Made from a found steel tank, "Granite Windows" references the extractive industries of Wyoming. Eight feet in diameter and seven feet tall, the tank will be lined in polished granite and rotate on its base.
"In keeping with Moroles' interest in interactive sculpture, visitors will be able to climb into the sculpture. It will rotate, changing the views from the interior and altering the perspective on the work from the distance," says Susan Moldenhauer, director and curator of the University of Wyoming Art Museum.
For more than 30 years, Moroles has been creating large-scale public sculpture from granite. His studio in Rockport, Texas, is unequaled in the country for the making of large-scale sculptures.
In 1982, Moroles received the prestigious Awards in the Visual Arts Fellowship for which his works were included in a two-year traveling museum exhibition that originated at the Museum of Contemporary Art in Chicago, Ill.
Noteworthy large-scale works by Moroles include his 22-foot tall sculpture fountain, titled "Floating Mesa Fountain" for the Albuquerque Museum in New Mexico, environmental installation of 45 sculptural elements and fountains for the Birmingham Botanical Gardens in Birmingham, Ala., made possible by the National Endowment for the Arts; and Lapstrake, a 64 ton, 22-foot tall sculpture for the E.F. Hutton, CBS Plaza in New York City, located across the street from the Museum of Modern Art.

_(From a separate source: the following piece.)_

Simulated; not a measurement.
{"formula": "C16H20O3S", "space_group": "Cc", "property": "electric field gradients and quadrupole couplings", "method": {"name": "r²SCAN+rVV10", "program": "dft", "known_error": "In our tests on 74 crystals, 83 quadrupole couplings of various elements lay typically 10% from the measured ones, and within 25% four times in five, though small ones can be far off."}, "notes": ["The gradients are for atoms at rest. Vzz is the tensor's principal value of largest size. A coupling is the size of eQVzz/h, for the isotope's tabulated quadrupole moment Q (Stone, IAEA, INDC(NDS)-0833, 2021). A site's number counts its element's sites in the structure's order.", "Our tests had no ²H. Where water or a CH₃, NH₃ or NH₄ group turns, a measured coupling is an average, and can be far smaller.", "The remaining notes are on the crystal's structure and ground state.", "In a crystal of molecules, the gap in r²SCAN+rVV10 was typically 35 to 45% narrower than by G₀W₀ in our tests."], "caution": "Some of these results are doubtful; see the notes after them.", "values": {"sites": {"C1": {"Vzz_1e21_V_per_m2": 2.96, "asymmetry": 0.35}, "C2": {"Vzz_1e21_V_per_m2": 3.14, "asymmetry": 0.05}, "C3": {"Vzz_1e21_V_per_m2": -3.63, "asymmetry": 0.25}, "C4": {"Vzz_1e21_V_per_m2": 0.61, "asymmetry": 0.61}, "C5": {"Vzz_1e21_V_per_m2": 2.56, "asymmetry": 0.23}, "C6": {"Vzz_1e21_V_per_m2": -0.38, "asymmetry": 0.92}, "C7": {"Vzz_1e21_V_per_m2": 1.42, "asymmetry": 0.09}, "C8": {"Vzz_1e21_V_per_m2": 1.12, "asymmetry": 0.51}, "C9": {"Vzz_1e21_V_per_m2": 3.36, "asymmetry": 0.09}, "C10": {"Vzz_1e21_V_per_m2": 3.11, "asymmetry": 0.22}, "C11": {"Vzz_1e21_V_per_m2": -0.25, "asymmetry": 0.79}, "C12": {"Vzz_1e21_V_per_m2": -1.94, "asymmetry": 0.36}, "C13": {"Vzz_1e21_V_per_m2": 0.52, "asymmetry": 0.77}, "C14": {"Vzz_1e21_V_per_m2": 2.14, "asymmetry": 0.31}, "C15": {"Vzz_1e21_V_per_m2": 2.35, "asymmetry": 0.08}, "C16": {"Vzz_1e21_V_per_m2": 2.46, "asymmetry": 0.41}, "H1": {"Vzz_1e21_V_per_m2": 2.68, "asymmetry": 0.03, "isotope": "2H", "quadrupole_coupling_size_MHz": 0.185, "highest_NQR_line_MHz": 0.14}, "H2": {"Vzz_1e21_V_per_m2": 2.8, "asymmetry": 0.07, "isotope": "2H", "quadrupole_coupling_size_MHz": 0.194, "highest_NQR_line_MHz": 0.149}, "H3": {"Vzz_1e21_V_per_m2": 2.84, "asymmetry": 0.06, "isotope": "2H", "quadrupole_coupling_size_MHz": 0.197, "highest_NQR_line_MHz": 0.15}, "H4": {"Vzz_1e21_V_per_m2": 2.9, "asymmetry": 0.07, "isotope": "2H", "quadrupole_coupling_size_MHz": 0.201, "highest_NQR_line_MHz": 0.154}, "H5": {"Vzz_1e21_V_per_m2": 2.76, "asymmetry": 0.03, "isotope": "2H", "quadrupole_coupling_size_MHz": 0.191, "highest_NQR_line_MHz": 0.145}, "H6": {"Vzz_1e21_V_per_m2": 2.7, "asymmetry": 0.02, "isotope": "2H", "quadrupole_coupling_size_MHz": 0.187, "highest_NQR_line_MHz": 0.141}, "H7": {"Vzz_1e21_V_per_m2": 2.77, "asymmetry": 0.03, "isotope": "2H", "quadrupole_coupling_size_MHz": 0.191, "highest_NQR_line_MHz": 0.145}, "H8": {"Vzz_1e21_V_per_m2": 2.7, "asymmetry": 0.02, "isotope": "2H", "quadrupole_coupling_size_MHz": 0.187, "highest_NQR_line_MHz": 0.141}, "H9": {"Vzz_1e21_V_per_m2": 2.7, "asymmetry": 0.01, "isotope": "2H", "quadrupole_coupling_size_MHz": 0.187, "highest_NQR_line_MHz": 0.141}, "H10": {"Vzz_1e21_V_per_m2": 2.87, "asymmetry": 0.07, "isotope": "2H", "quadrupole_coupling_size_MHz": 0.198, "highest_NQR_line_MHz": 0.152}, "H11": {"Vzz_1e21_V_per_m2": 2.7, "asymmetry": 0.03, "isotope": "2H", "quadrupole_coupling_size_MHz": 0.186, "highest_NQR_line_MHz": 0.141}, "H12": {"Vzz_1e21_V_per_m2": 2.67, "asymmetry": 0.04, "isotope": "2H", "quadrupole_coupling_size_MHz": 0.185, "highest_NQR_line_MHz": 0.14}, "H13": {"Vzz_1e21_V_per_m2": 2.89, "asymmetry": 0.1, "isotope": "2H", "quadrupole_coupling_size_MHz": 0.2, "highest_NQR_line_MHz": 0.155}, "H14": {"Vzz_1e21_V_per_m2": 2.87, "asymmetry": 0.06, "isotope": "2H", "quadrupole_coupling_size_MHz": 0.198, "highest_NQR_line_MHz": 0.152}, "H15": {"Vzz_1e21_V_per_m2": 3.28, "asymmetry": 0.14, "isotope": "2H", "quadrupole_coupling_size_MHz": 0.227, "highest_NQR_line_MHz": 0.178}, "H16": {"Vzz_1e21_V_per_m2": 2.7, "asymmetry": 0.01, "isotope": "2H", "quadrupole_coupling_size_MHz": 0.187, "highest_NQR_line_MHz": 0.141}, "H17": {"Vzz_1e21_V_per_m2": 2.71, "asymmetry": 0.02, "isotope": "2H", "quadrupole_coupling_size_MHz": 0.187, "highest_NQR_line_MHz": 0.141}, "H18": {"Vzz_1e21_V_per_m2": 2.79, "asymmetry": 0.03, "isotope": "2H", "quadrupole_coupling_size_MHz": 0.193, "highest_NQR_line_MHz": 0.146}, "H19": {"Vzz_1e21_V_per_m2": 2.62, "asymmetry": 0.04, "isotope": "2H", "quadrupole_coupling_size_MHz": 0.181, "highest_NQR_line_MHz": 0.138}, "H20": {"Vzz_1e21_V_per_m2": 2.69, "asymmetry": 0.03, "isotope": "2H", "quadrupole_coupling_size_MHz": 0.186, "highest_NQR_line_MHz": 0.141}, "O1": {"Vzz_1e21_V_per_m2": 12.4, "asymmetry": 0.24, "Vzz_axis": "towards a neighbouring S", "isotope": "17O", "quadrupole_coupling_size_MHz": 7.68, "highest_NQR_line_MHz": 2.28}, "O2": {"Vzz_1e21_V_per_m2": 14.6, "asymmetry": 0.59, "Vzz_axis": "at 45° to the line to its nearest atom, an H", "isotope": "17O", "quadrupole_coupling_size_MHz": 9.01, "highest_NQR_line_MHz": 2.55}, "O3": {"Vzz_1e21_V_per_m2": 12.2, "asymmetry": 0.15, "Vzz_axis": "towards a neighbouring S", "isotope": "17O", "quadrupole_coupling_size_MHz": 7.57, "highest_NQR_line_MHz": 2.26}, "S": {"Vzz_1e21_V_per_m2": -2.71, "asymmetry": 0.75, "isotope": "33S", "quadrupole_coupling_size_MHz": 4.55, "highest_NQR_line_MHz": 2.48}}}, "structure": {"cell": {"a": 5.503, "b": 15.476, "c": 17.063, "beta": 96.19}, "sites": [["C", "4a", 0, -0.0008, 0], ["C", "4a", 0.0396, 0.058, 0.1331], ["C", "4a", 0.0835, 0.1211, 0.2639], ["C", "4a", 0.1095, 0.2706, 0.9674], ["C", "4a", 0.1236, 0.0044, 0.0741], ["C", "4a", 0.1509, 0.3367, 0.1043], ["C", "4a", 0.1683, 0.0665, 0.2088], ["C", "4a", 0.1743, 0.3983, 0.2415], ["C", "4a", 0.1939, 0.4, 0.5382], ["C", "4a", 0.2351, 0.3401, 0.673], ["C", "4a", 0.2472, 0.2704, 0.0495], ["C", "4a", 0.2843, 0.4518, 0.4826], ["C", "4a", 0.2873, 0.336, 0.1868], ["C", "4a", 0.2939, 0.3918, 0.3261], ["C", "4a", 0.3188, 0.394, 0.6144], ["C", "4a", 0.3633, 0.3322, 0.7458], ["H", "4a", -0.021, 0.3836, 0.2402], ["H", "4a", 0.0648, 0.042, 0.4552], ["H", "4a", 0.0266, 0.364, 0.5233], ["H", "4a", 0.0668, 0.3046, 0.6589], ["H", "4a", 0.1338, 0.332, 0.9379], ["H", "4a", 0.1612, 0.4014, 0.0785], ["H", "4a", 0.174, 0.219, 0.9312], ["H", "4a", 0.1909, 0.4646, 0.2204], ["H", "4a", 0.2343, 0.2063, 0.0761], ["H", "4a", 0.2902, 0.0324, 0.5883], ["H", "4a", 0.2832, 0.2706, 0.2113], ["H", "4a", 0.2901, 0.3258, 0.3488], ["H", "4a", 0.3379, 0.0317, 0.2231], ["H", "4a", 0.3003, 0.2912, 0.791], ["H", "4a", 0.3551, 0.1011, 0.3426], ["H", "4a", 0.4419, 0.2829, 0.0456], ["H", "4a", 0.4802, 0.3527, 0.1841], ["H", "4a", 0.4135, 0.2388, 0.4703], ["H", "4a", 0.4821, 0.4155, 0.3333], ["H", "4a", 0.4567, 0.1766, 0.6085], ["O", "4a", 0.1293, 0.456, 0.859], ["O", "4a", 0.2023, 0.1344, 0.336], ["O", "4a", 0.3869, 0.0843, 0.8902], ["S", "4a", 0.1244, 0.4553, 0.3879]], "relaxed_in": "r²SCAN+rVV10", "starting_structure": "a measured one from the Crystallography Open Database"}, "ground_state": {"method": "r²SCAN+rVV10", "program": "dft", "energy_above_hull_meV_per_atom": 134, "magnetic_order": "none"}, "notes_on_the_results": {"notes": ["By Löwdin's projections, O1's p orbital along the axis of Vzz holds 1.44 electrons, and the two across it 1.77 each on average; O2's p orbital along the axis of Vzz holds 1.33 electrons, and the two across it 1.76 each on average; O3's p orbital along the axis of Vzz holds 1.45 electrons, and the two across it 1.76 each on average. These counts move charge from anions to cations, so they compare only between sites with like neighbours, and to about 0.03 electron. In our tests such counts followed large changes of a gradient, but not always those of about 10%.", "Where the asymmetry is near 1, Vzz's sign and axis say little.", "The remaining notes are on the crystal's structure and ground state.", "Its volume ends 5% smaller than in the measured structure from which it began. The calculation leaves out thermal and zero-point expansion."]}, "run_times": {"this_property": ["r²SCAN+rVV10 single point with electric field gradients (80 atoms, 75 k-points): 64 s on 16 vCPUs (Intel Xeon).", "r²SCAN+rVV10 single point (80 atoms, 75 k-points): 56 s on 16 vCPUs (AMD EPYC).", "Together these used 32 vCPU-minutes."]}}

Moroles' inclusion in the landmark museum exhibition, "Contemporary Hispanic Art in the United States," brought national attention to the artist. His largest single work is the 1991 site sculpture, the Houston Police Officers Memorial. Comprised of granite and an earthen stepped pyramid surrounded by four equal inverted stepped pyramids excavated from the ground, the sculpture spans 120 feet by 120 feet.
Moroles' work has been included in more than 130 one-person exhibitions and more than 200 group exhibitions. He has lectured extensively about his work and the issue of public sculpture. His work has been the subject of numerous articles and reviews in ARTNEWS, Arts, Artforum, Artspace, Artweek, Newsweek, Southwest Art, Time, and The New York Times as well as several books such as "America Art Now," and "Art in the Eighties."
For "Sculpture: A Wyoming Invitational," a second sculpture by Moroles, "Eclipse" is on view on the art museum's terrace. Eclipse is a part of the museum's permanent collection.
Works in "Sculpture: A Wyoming Invitational" will be placed or created on location between May and July.
"The exhibition offers extraordinary educational opportunities for students of all ages to learn about the artists, their creative process, and the behind-the-scenes view of just how these large-scale works are created and placed," says Moldenhauer. The exhibition will be on view from Aug. 1 through July 31, 2009.
"Sculpture: A Wyoming Invitational" has been organized by the UW Art Museum, various agencies in the city of Laramie, and the Albany County Public Library. The exhibition is sponsored by an anonymous donor with additional support from the Elizabeth Firestone Graham Foundation, the Guthrie Family Foundation, FMC Corporation, First Interstate Bank of Laramie, First Interstate Bancsystems Foundation, the UW President's Office, UW Office of Academic Affairs, UW Physical Plant, Laramie Park & Recreation, Laramie Economic Development Corporation, Main Street Laramie, Albany County Tourism Board, the Friends of Undine Park, Wyoming Public Radio and the National Advisory Board of the UW Art Museum.
The UW Art Museum is located in the Centennial Complex at 22nd and Willett Drive in Laramie. The museum and store are operating on special hours this summer and are open Monday through Friday 10 a.m.-5 p.m. Admission is free.
Jesus Bautista Moroles' six and one half foot tall granite sculpture, "Eclipse" can be seen at the University of Wyoming Art Museum terrace.